Work task 1 - List the four systems to which the authors constrain their discussion in the text on small modular reactors.
Work task 2 - For each statement, answer yes or no as to whether it agrees with the text on small modular reactors, and quote the deciding words: (a) About fifteen iPWR-type SMR concepts and designs are currently in various phases of development. (b) The paper provides a generic classification of passive safety systems. (c) The steam generator is integrated within the reactor pressure vessel.
Work task 3 - Which natural physical law does the text on small modular reactors name as an example of those exploited to achieve the safety functions?

Provided text -
--------------------------------------------------
Author
Listed:
- Chireuding Zeliang
(Faculty of Energy Systems and Nuclear Science, University of Ontario Institute of Technology, Oshawa, ON L1H 7K4, Canada)
- Yi Mi
(Faculty of Energy Systems and Nuclear Science, University of Ontario Institute of Technology, Oshawa, ON L1H 7K4, Canada)
- Akira Tokuhiro
(Faculty of Energy Systems and Nuclear Science, University of Ontario Institute of Technology, Oshawa, ON L1H 7K4, Canada)
- Lixuan Lu
(Faculty of Energy Systems and Nuclear Science, University of Ontario Institute of Technology, Oshawa, ON L1H 7K4, Canada)
- Aleksey Rezvoi
(Faculty of Energy Systems and Nuclear Science, University of Ontario Institute of Technology, Oshawa, ON L1H 7K4, Canada)
Abstract
In recent years, the trend in small modular reactor (SMR) technology development has been towards the water-cooled integral pressurized water reactor (iPWR) type. The innovative and unique characteristics of iPWR-type SMRs provide an enhanced safety margin, and thus offer the potential to expand the use of safe, clean, and reliable nuclear energy to a broad range of energy applications. Currently in the world, there are about eleven (11) iPWR-type SMRs concepts and designs that are in various phases of development: under construction, licensed or in the licensing review process, the development phase, and conceptual design phase. Lack of national and/or internatonal comparative framework for safety in SMR design, as well as the proprietary nature of designs introduces non-uniformity and uncertainties in regulatory review. That said, the major primary reactor coolant system components, such as the steam generator (SG), pressurizer (PRZ), and control rod drive mechanism (CRDM) are integrated within the reactor pressure vessel (RPV) to inherently eliminate or minimize potential accident initiators, such as LB-loss of coolant accidents (LOCAs). This paper presents the design status, innovative features and characteristics of iPWR-type SMRs. We delineate the common technology trends, and highlight the key features of each design. These reactor concepts exploit natural physical laws such as gravity to achieve the safety functions with high level of margin and reliability. In fact, many SMR designs employ passive safety systems (PSS) to meet the evolving stringent regulatory requirements, and the extended consideration for severe accidents. A generic classification of PSS is provided. We constrain our discussion to the decay heat removal system, safety injection system, reactor depressurization system, and containment system. A review and comparative assessment of these passive features in each iPWR-type SMR design is considered, and we underline how it maybe more advantageous to employ passive systems in SMRs in contrast to conventional reactor designs.
--------------------------------------------------
The data -
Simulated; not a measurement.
{"formula": "Ag2CuAsS4", "space_group": "I-4", "property": "Seebeck coefficient against doping and temperature", "of": {"carriers": "electrons"}, "method": {"name": "Boltzmann equation at a constant relaxation time, on HSE06's bands with spin–orbit coupling, as our own script fitted them to its levels and r²SCAN's", "program": "The DFT code and BoltzTraP2 26.3.1", "known_error": "In our tests on 16 doped crystals with gaps under 1 eV in r²SCAN, it missed 66 measured coefficients by 20 μV/K in the median, and nine in ten by under 70."}, "notes": ["BoltzTraP2 interpolated the bands from 313 k-points that symmetry leaves distinct, and misses further points near the edges by about 3 meV.", "Each mass is that of one parabolic band with as many electrons and the same conductivity or Seebeck coefficient.", "The values without an axis are for grains of all orientations side by side.", "While one sign of carrier conducts, the coefficient depends on how the relaxation time changes with energy, and not on its length. The second set of values has scattering in proportion to the density of states, which in doped crystals missed measurements by more, nearly always falling short, and sometimes had the wrong sign.", "Doping only moves the Fermi level in the static crystal's bands, which is crude at 10²¹ per cm³. Phonon drag and polarons are left out, and whether the crystal can be so doped or so heated isn't calculated.", "The remaining notes are on the crystal's structure and ground state.", "r²SCAN puts Cu's and Ag's filled d levels too high, so such a compound's gap is typically 0.6 to 1.1 eV too narrow, and can close."], "values": {"net_doping_per_cm3": [1e+18, 1e+19, 1e+20, 1e+21], "seebeck_coefficient_microvolt_per_K": {"300 K": [-281, -114, -62, -38], "600 K": [-394, -214, -124, -72], "900 K": [-508, -321, -186, -99]}, "seebeck_coefficient_with_scattering_by_density_of_states_microvolt_per_K": {"300 K": [-227, -68, 51, -7], "600 K": [-316, -132, 12, 26], "900 K": [-393, -200, -36, 44]}, "seebeck_coefficient_by_axis_microvolt_per_K": {"a": {"300 K": [-281, -114, -69, -43], "600 K": [-398, -220, -137, -79], "900 K": [-521, -334, -202, -106]}, "c": {"300 K": [-280, -114, -47, -15], "600 K": [-386, -204, -94, -42], "900 K": [-482, -292, -148, -69]}}, "conductivity_over_relaxation_time_1e18_per_ohm_m_s": {"300 K": [0.14, 1.2, 7.5, 30], "600 K": [0.11, 1.0, 6.4, 29], "900 K": [0.073, 0.7, 5.1, 26]}, "conductivity_over_relaxation_time_by_axis_1e18_per_ohm_m_s": {"a": {"300 K": [0.13, 1.2, 7.5, 37], "600 K": [0.11, 1.0, 6.6, 35], "900 K": [0.074, 0.71, 5.4, 32]}, "c": {"300 K": [0.15, 1.3, 7.5, 16], "600 K": [0.12, 1.1, 6.0, 16], "900 K": [0.071, 0.67, 4.4, 15]}}, "undoped_seebeck_coefficient_microvolt_per_K": {"900 K": -373}, "undoped_seebeck_coefficient_with_scattering_by_density_of_states_microvolt_per_K": {"900 K": -713}, "undoped_seebeck_coefficient_by_axis_microvolt_per_K": {"a": {"900 K": -378}, "c": {"900 K": -364}}, "undoped_conductivity_over_relaxation_time_1e18_per_ohm_m_s": {"900 K": 0.002}, "undoped_conductivity_over_relaxation_time_by_axis_1e18_per_ohm_m_s": {"a": {"900 K": 0.002}, "c": {"900 K": 0.0019}}, "undoped_carriers_of_each_sign_per_cm3": {"900 K": 2e+16}, "fermi_level_above_the_conduction_band_bottom_eV": {"300 K": [-0.02, 0.08, 0.27, 0.45], "600 K": [-0.1, 0.03, 0.22, 0.44], "900 K": [-0.24, -0.06, 0.15, 0.41]}, "conductivity_mass_in_electron_masses": {"300 K": [0.21, 0.23, 0.37, 0.93], "600 K": [0.25, 0.28, 0.44, 0.98], "900 K": [0.38, 0.41, 0.56, 1.1]}, "seebeck_mass_in_electron_masses": {"300 K": [0.19, 0.2, 0.45, 1.3], "600 K": [0.23, 0.25, 0.51, 1.2], "900 K": [0.37, 0.4, 0.61, 1.2]}, "highest_power_factor_over_relaxation_time_1e10_W_per_m_K2_s": {"300 K": 5.5, "600 K": 16, "900 K": 27}, "doping_at_that_power_factor_per_cm3": {"300 K": 4e+20, "600 K": 6e+20, "900 K": 7e+20}, "seebeck_coefficient_at_that_power_factor_microvolt_per_K": {"300 K": -56, "600 K": -91, "900 K": -117}, "with_a_coefficient_of_at_least_100_microvolt_per_K": {"highest_power_factor_over_relaxation_time_1e10_W_per_m_K2_s": {"300 K": 1.6, "600 K": 16}, "doping_at_that_power_factor_per_cm3": {"300 K": 7e+18, "600 K": 4e+20}, "seebeck_coefficient_at_that_power_factor_microvolt_per_K": {"300 K": -132, "600 K": -100}}, "gap_of_these_bands_eV": 1.34}, "structure": {"cell": {"a": 5.696, "c": 10.343}, "sites": [["Ag", "2a", 0, 0, 0], ["Ag", "2c", 0, 0.5, 0.25], ["Cu", "2b", 0, 0, 0.5], ["As", "2d", 0, 0.5, 0.75], ["S", "8g", 0.2045, 0.7426, 0.6251]], "relaxed_in": "r²SCAN", "starting_structure": "a calculated one from the Alexandria database"}, "ground_state": {"method": "r²SCAN", "program": "dft", "energy_above_hull_meV_per_atom": 13, "magnetic_order": "none"}, "notes_on_the_results": {"notes": ["The bands are r²SCAN's, corrected by a fit to HSE06's own levels at 40 k-points. Near the edges the fit misses a point that is left out of it by about 7 meV, on average.", "The bands have a gap of 1.34 eV, against a gap of 0.56 eV in r²SCAN with spin–orbit coupling.", "Within 0.3 eV of their bottom, the conduction bands have minima at Γ (one valley) and at the zone-boundary point k = (0.5, 0.5, 0) (2 valleys, 0.27 eV higher). Here k is in the reciprocal axes of the conventional cell. Valleys with a barrier of under 15 meV between them count as one.", "The undoped values hang on the gap, and the coefficient above all on the assumption that electrons and holes have the same relaxation time. At 900 K they hold only for a perfect crystal, since a real one's defects can outnumber so few carriers. At 300 and 600 K the gap is too wide for the sums to give them.", "The highest power factor is sought among the dopings of 10¹⁷ to 10²¹ per cm³ that give the coefficient the carriers' own sign, and leave the Fermi level within 0.5 eV of the gap. At 300 and 600 K its coefficient is under 100 μV/K in size, so the carriers' own conduction of heat would leave a poor thermoelectric."]}, "run_times": {"this_property": ["r²SCAN+SOC single point with band energies, 7 runs (8 atoms, 5×5×5 k-mesh): from 6 s (bands at 3 k-points) to 35 s (bands at 143 k-points) on 16 vCPUs, summing to 2.0 min.", "Gaussian-process model of a hybrid's correction to the bands, 3 runs: 2 to 3 s each on 4 vCPUs (Intel Xeon), summing to 8 s.", "HSE06+SOC single point with band energies, 2 runs (8 atoms, 3×3×3 k-mesh, light settings): 79 s (bands at 15 k-points) and 2.3 min (bands at 19 k-points) on 16 vCPUs (AMD EPYC).", "BoltzTraP2, band interpolation and Boltzmann transport (8 atoms, 10 bands, 313 irreducible k-points): 36 s on 4 vCPUs (Intel Xeon).", "BoltzTraP2, band interpolation and search for valleys (8 atoms, 10 bands, 313 irreducible k-points): 32 s on 4 vCPUs (Intel Xeon).", "Together these used 95 vCPU-minutes."]}}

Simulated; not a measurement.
{"formula": "CaZrV2O8", "space_group": "I-4m2", "property": "lattice thermal conductivity", "of": {"temperature_K": 300}, "method": {"name": "the phonons' Boltzmann equation with three-phonon, four-phonon and isotope scattering, and wave-like tunnelling between branches, on forces from r²SCAN", "program": "The DFT code, phono3py 4.13 and FourPhonon 1.3, with our own scripts for the force constants", "known_error": "In our test of r²SCAN near 300 K on 44 crystals that are bonded in three dimensions, it lay typically 13% above single crystals' measured values and 50% above polycrystals', and one in ten was off by a factor of 2."}, "notes": ["The crystal is taken as perfectly ordered, and any mixing of its elements on one kind of site, as in a solid solution, would usually lower the conductivity, and greatly if their masses differ widely.", "The conductivity is a mean over directions, for the perfect lattice as it is at 0 K, whether or not that survives to this temperature.", "The force constants were fitted to the forces in 118 randomly displaced supercells, with Born charges found by perturbation theory with r²SCAN.", "The strongest bonds set the cubic forces' share, which says little of a loosely held atom.", "The carriers' medians are weighted by the heat that each mode carries, and that of the free path needn't be the product of the other two. These medians follow whichever modes still carry the heat, so more scattering can raise them.", "Branches are counted from the lowest at each wavevector.", "The phonons' mesh has 686 wavevectors, and a listed mode's share of the heat is that of all its equivalent wavevectors together. The modes nearest Γ also stand for the longer waves that the mesh misses, so their shares, and those of the lowest frequencies, depend on the mesh.", "Tunnelling between branches is in the conductivity, and is left out of the shares of the heat and of the medians.", "An element's sites are numbered in the order in which the structure lists them.", "Wavevectors q are in the reciprocal axes of the conventional cell.", "The remaining notes are on the crystal's structure and ground state.", "In our tests on thirteen oxides of pentavalent V, the gap in r²SCAN was from 13% narrower than the measured one to 30% wider, and more often wider."], "values": {"conductivity_W_per_m_K": 5.7, "conductivity_by_axis_W_per_m_K": {"a": 5.2, "b": 5.2, "c": 6.9}, "isotopically_pure_conductivity_W_per_m_K": 5.8, "conductivity_in_100_nm_grains_W_per_m_K": 4.6, "conductivity_by_axis_within_one_100_nm_grain_W_per_m_K": {"a": 4.1, "b": 4.1, "c": 5.8}, "frequency_below_which_heat_is_carried_in_100_nm_grains_cm-1": {"50%": 98, "90%": 276}, "percent_of_heat_by_the_lowest_three_branches_in_100_nm_grains": 61, "lattice_thermal_diffusivity_mm2_per_s": 2.4, "isochoric_heat_capacity_MJ_per_m3_K": 2.42, "heat_carriers": {"median_free_path_nm": 17, "median_speed_km_per_s": 3.5, "median_lifetime_ps": 3.6, "percent_of_heat_capacity_that_carries_half_the_heat": 1.7}, "frequency_below_which_heat_is_carried_cm-1": {"50%": 87, "90%": 254}, "percent_of_heat_by_frequency_cm-1": {"0 to 50": 15, "50 to 100": 45, "100 to 150": 18, "150 to 200": 9, "200 to 250": 4, "250 to 300": 4, "300 to 350": 2, "over 350": 4}, "percent_of_heat_by_branch": {"1": 30, "2": 21, "3": 17, "4": 5, "5": 2, "6": 3, "7 to 36": 21}, "modes_that_carry_the_most_heat": [{"branch": 1, "at": "q = (1/7, 0, 0)", "equivalent_wavevectors": 4, "frequency_cm-1": 16, "speed_km_per_s": 2.3, "lifetime_ps": 150, "percent_of_heat": 4.3}, {"branch": 3, "at": "q = (1/7, 0, 1/7)", "equivalent_wavevectors": 8, "frequency_cm-1": 82, "speed_km_per_s": 8.0, "lifetime_ps": 5.7, "percent_of_heat": 3.7}, {"branch": 3, "at": "q = (1/7, 0, 0)", "equivalent_wavevectors": 4, "frequency_cm-1": 54, "speed_km_per_s": 7.7, "lifetime_ps": 9.4, "percent_of_heat": 2.9}, {"branch": 1, "at": "q = (1/7, 0, 1/7)", "equivalent_wavevectors": 8, "frequency_cm-1": 31, "speed_km_per_s": 3.1, "lifetime_ps": 22, "percent_of_heat": 2.2}, {"branch": 2, "at": "q = (1/7, 0, 0)", "equivalent_wavevectors": 4, "frequency_cm-1": 24, "speed_km_per_s": 3.5, "lifetime_ps": 33, "percent_of_heat": 2.2}, {"branch": 2, "at": "q = (1/7, 0, 1/7)", "equivalent_wavevectors": 8, "frequency_cm-1": 51, "speed_km_per_s": 5.1, "lifetime_ps": 8.0, "percent_of_heat": 2.1}, {"branch": 1, "at": "q = (2/7, 1/7, 1/7)", "equivalent_wavevectors": 16, "frequency_cm-1": 61, "speed_km_per_s": 4.7, "lifetime_ps": 6.0, "percent_of_heat": 1.9}, {"branch": 3, "at": "q = (0, 0, 1/7)", "equivalent_wavevectors": 2, "frequency_cm-1": 72, "speed_km_per_s": 9.1, "lifetime_ps": 7.0, "percent_of_heat": 1.8}], "heat_capacity_weighted_anharmonic_linewidth_percent_of_frequency": 2.6, "cubic_forces_at_classical_thermal_displacements_percent_of_harmonic": 14, "four_phonon_percent_of_heat_carrying_phonons_scattering": 9, "tunnelling_percent_of_conductivity": 10}, "structure": {"cell": {"a": 7.011, "c": 6.143}, "sites": [["Ca", "2a", 0, 0, 0], ["Zr", "2c", 0, 0.5, 0.25], ["V", "2b", 0, 0, 0.5], ["V", "2d", 0, 0.5, 0.75], ["O", "8i", 0.1964, 0, 0.6649], ["O", "8i", 0.3219, 0, 0.0612]], "relaxed_in": "r²SCAN", "starting_structure": "a calculated one from the Materials Project"}, "ground_state": {"method": "r²SCAN", "program": "dft", "energy_above_hull_meV_per_atom": 0, "magnetic_order": "none"}, "notes_on_the_results": {"notes": ["The conductivity would be 9% higher without four-phonon scattering, and unchanged in the relaxation-time approximation.", "Our own correction for the longest sound waves, which phono3py's mesh samples poorly, gives 10% of the conductivity.", "The grains' walls are taken to scatter every phonon. The conductivity in grains includes 0.60 W/(m K) of tunnelling, which was calculated again with the walls' scattering added to the modes' widths. The values by axis within one grain include tunnelling.", "Tunnelling isn't calculated again for the mean values without four-phonon scattering and with one isotope of each element, but is held at 0.60 W/(m K).", "By the fitted force constants, the lowest optical mode at Γ is 88 cm⁻¹, moving the atoms mostly perpendicular to c, with 100% of its kinetic energy on O (60% on O2 and 40% on O1); and the lowest mode of the waves that double the cell, at the zone-boundary point q = (0, 0, 1), is 66 cm⁻¹, moving the atoms mostly perpendicular to c, with 31% of its kinetic energy on O (20% on O2 and 11% on O1), 31% on V (18% on V2 and 12% on V1), 26% on Zr and 12% on Ca. A mode can be low because its atoms are heavy, so these shares needn't show which atom is held most loosely.", "A separate calculation of its harmonic spectrum, by frozen waves, found no imaginary mode at its own wavevectors."]}, "run_times": {"this_property": ["Drawing of randomly displaced supercells: 2 s on 4 vCPUs (AMD EPYC).", "r²SCAN single point, 62 runs: from 12 s (36 atoms, 2×2×2 k-mesh) to 24 s (48 atoms, 9 k-points) on 4 vCPUs (AMD EPYC), summing to 20 min.", "r²SCAN single point, 60 runs: from 8 s (60 atoms, 6 k-points) to 15 s (60 atoms, 12 k-points) on 16 vCPUs (AMD EPYC), summing to 11 min.", "r²SCAN DFPT permittivity and Born charges with their ground state (12 atoms, 5×5×5 k-mesh, further k-points of its own for the field's response): 16 s on 4 vCPUs (Intel Xeon 6975P-C).", "phono3py and FourPhonon, phonon Boltzmann transport with three-phonon scattering and randomly sampled four-phonon processes, after a fit of force constants to given forces (12 atoms, 686 three-phonon q-points): 3.7 min on 16 vCPUs (AMD EPYC).", "Together these used 5.1 vCPU-hours."]}}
--------------------------------------------------
Task solution 1 -
- decay heat removal system
- safety injection system
- reactor depressurization system
- containment system

Task solution 2 -
(a) No: "there are about eleven (11) iPWR-type SMRs concepts and designs that are in various phases of development"
(b) Yes: "A generic classification of PSS is provided."
(c) Yes: "the major primary reactor coolant system components, such as the steam generator (SG), pressurizer (PRZ), and control rod drive mechanism (CRDM) are integrated within the reactor pressure vessel (RPV)"

Task solution 3 - Gravity.